### Work request
Two lines mark the range in the entries below: the one holding "Y4GeSe2S & P2/m & HSE06 & - & 0.00 & - \\" and the one holding "La3Re2O10 & C2/m & HSE06 & - & 1.26 & - \\". Set down those two and all lines between them, exactly.

BEGIN

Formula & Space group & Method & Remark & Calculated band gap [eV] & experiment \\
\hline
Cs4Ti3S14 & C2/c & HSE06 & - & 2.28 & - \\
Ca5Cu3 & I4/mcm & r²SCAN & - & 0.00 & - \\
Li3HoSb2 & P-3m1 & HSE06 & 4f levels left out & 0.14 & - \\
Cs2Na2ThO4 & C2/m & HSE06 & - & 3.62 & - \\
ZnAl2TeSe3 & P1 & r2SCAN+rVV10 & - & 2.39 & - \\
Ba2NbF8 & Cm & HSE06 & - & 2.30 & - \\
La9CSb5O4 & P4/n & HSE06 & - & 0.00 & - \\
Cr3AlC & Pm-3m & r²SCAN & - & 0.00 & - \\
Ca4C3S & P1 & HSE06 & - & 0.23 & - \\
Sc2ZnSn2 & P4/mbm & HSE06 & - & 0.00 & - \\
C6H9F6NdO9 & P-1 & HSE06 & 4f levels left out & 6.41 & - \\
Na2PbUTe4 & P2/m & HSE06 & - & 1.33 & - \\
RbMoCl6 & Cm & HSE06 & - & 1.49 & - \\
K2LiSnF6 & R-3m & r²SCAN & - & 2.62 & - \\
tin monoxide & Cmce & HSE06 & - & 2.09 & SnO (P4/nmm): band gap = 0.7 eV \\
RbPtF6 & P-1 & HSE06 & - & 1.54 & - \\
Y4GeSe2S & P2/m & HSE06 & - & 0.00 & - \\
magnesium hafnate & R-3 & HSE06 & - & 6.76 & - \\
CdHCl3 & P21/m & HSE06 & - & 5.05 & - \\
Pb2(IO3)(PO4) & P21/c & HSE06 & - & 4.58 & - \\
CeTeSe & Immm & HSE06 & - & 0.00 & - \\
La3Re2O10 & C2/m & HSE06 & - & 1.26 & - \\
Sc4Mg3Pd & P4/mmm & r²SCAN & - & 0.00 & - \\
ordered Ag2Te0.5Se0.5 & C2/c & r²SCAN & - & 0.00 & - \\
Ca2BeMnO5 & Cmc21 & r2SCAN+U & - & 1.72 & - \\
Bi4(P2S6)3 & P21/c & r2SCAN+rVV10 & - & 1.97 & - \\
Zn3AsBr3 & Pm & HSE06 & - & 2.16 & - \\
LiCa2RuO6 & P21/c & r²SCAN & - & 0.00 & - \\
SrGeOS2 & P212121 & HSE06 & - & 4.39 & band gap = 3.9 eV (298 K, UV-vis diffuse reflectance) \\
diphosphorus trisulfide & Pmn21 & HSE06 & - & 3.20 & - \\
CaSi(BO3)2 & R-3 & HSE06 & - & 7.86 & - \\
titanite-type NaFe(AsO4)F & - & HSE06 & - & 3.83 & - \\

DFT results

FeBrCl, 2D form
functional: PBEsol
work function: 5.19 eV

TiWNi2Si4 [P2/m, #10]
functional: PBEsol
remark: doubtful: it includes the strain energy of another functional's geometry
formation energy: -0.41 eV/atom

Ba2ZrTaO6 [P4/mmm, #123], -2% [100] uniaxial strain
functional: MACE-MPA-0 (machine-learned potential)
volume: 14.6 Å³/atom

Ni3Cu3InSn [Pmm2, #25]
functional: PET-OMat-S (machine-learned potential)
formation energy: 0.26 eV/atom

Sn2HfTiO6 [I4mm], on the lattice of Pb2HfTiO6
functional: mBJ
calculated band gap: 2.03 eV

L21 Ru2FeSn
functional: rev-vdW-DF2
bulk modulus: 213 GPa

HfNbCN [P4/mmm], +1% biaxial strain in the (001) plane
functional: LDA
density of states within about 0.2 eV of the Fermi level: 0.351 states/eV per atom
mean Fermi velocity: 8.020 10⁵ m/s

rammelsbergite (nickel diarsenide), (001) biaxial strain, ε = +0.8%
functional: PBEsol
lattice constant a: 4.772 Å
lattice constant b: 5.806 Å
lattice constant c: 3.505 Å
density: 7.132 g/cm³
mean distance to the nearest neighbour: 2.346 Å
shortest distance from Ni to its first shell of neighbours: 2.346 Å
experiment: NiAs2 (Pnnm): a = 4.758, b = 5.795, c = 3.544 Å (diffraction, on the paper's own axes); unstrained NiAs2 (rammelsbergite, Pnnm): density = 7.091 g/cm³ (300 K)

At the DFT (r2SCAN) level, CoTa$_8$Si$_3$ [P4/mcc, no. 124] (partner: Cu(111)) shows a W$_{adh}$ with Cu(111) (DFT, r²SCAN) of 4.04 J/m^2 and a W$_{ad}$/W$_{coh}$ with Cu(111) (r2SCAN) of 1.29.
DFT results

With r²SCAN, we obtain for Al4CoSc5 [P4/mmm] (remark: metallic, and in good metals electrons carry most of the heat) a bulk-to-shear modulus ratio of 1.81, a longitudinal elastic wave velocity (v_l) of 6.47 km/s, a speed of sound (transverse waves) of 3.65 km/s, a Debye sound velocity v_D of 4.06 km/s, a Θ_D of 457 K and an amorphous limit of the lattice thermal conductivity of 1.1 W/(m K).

END

### Final answer
Y4GeSe2S & P2/m & HSE06 & - & 0.00 & - \\
magnesium hafnate & R-3 & HSE06 & - & 6.76 & - \\
CdHCl3 & P21/m & HSE06 & - & 5.05 & - \\
Pb2(IO3)(PO4) & P21/c & HSE06 & - & 4.58 & - \\
CeTeSe & Immm & HSE06 & - & 0.00 & - \\
La3Re2O10 & C2/m & HSE06 & - & 1.26 & - \\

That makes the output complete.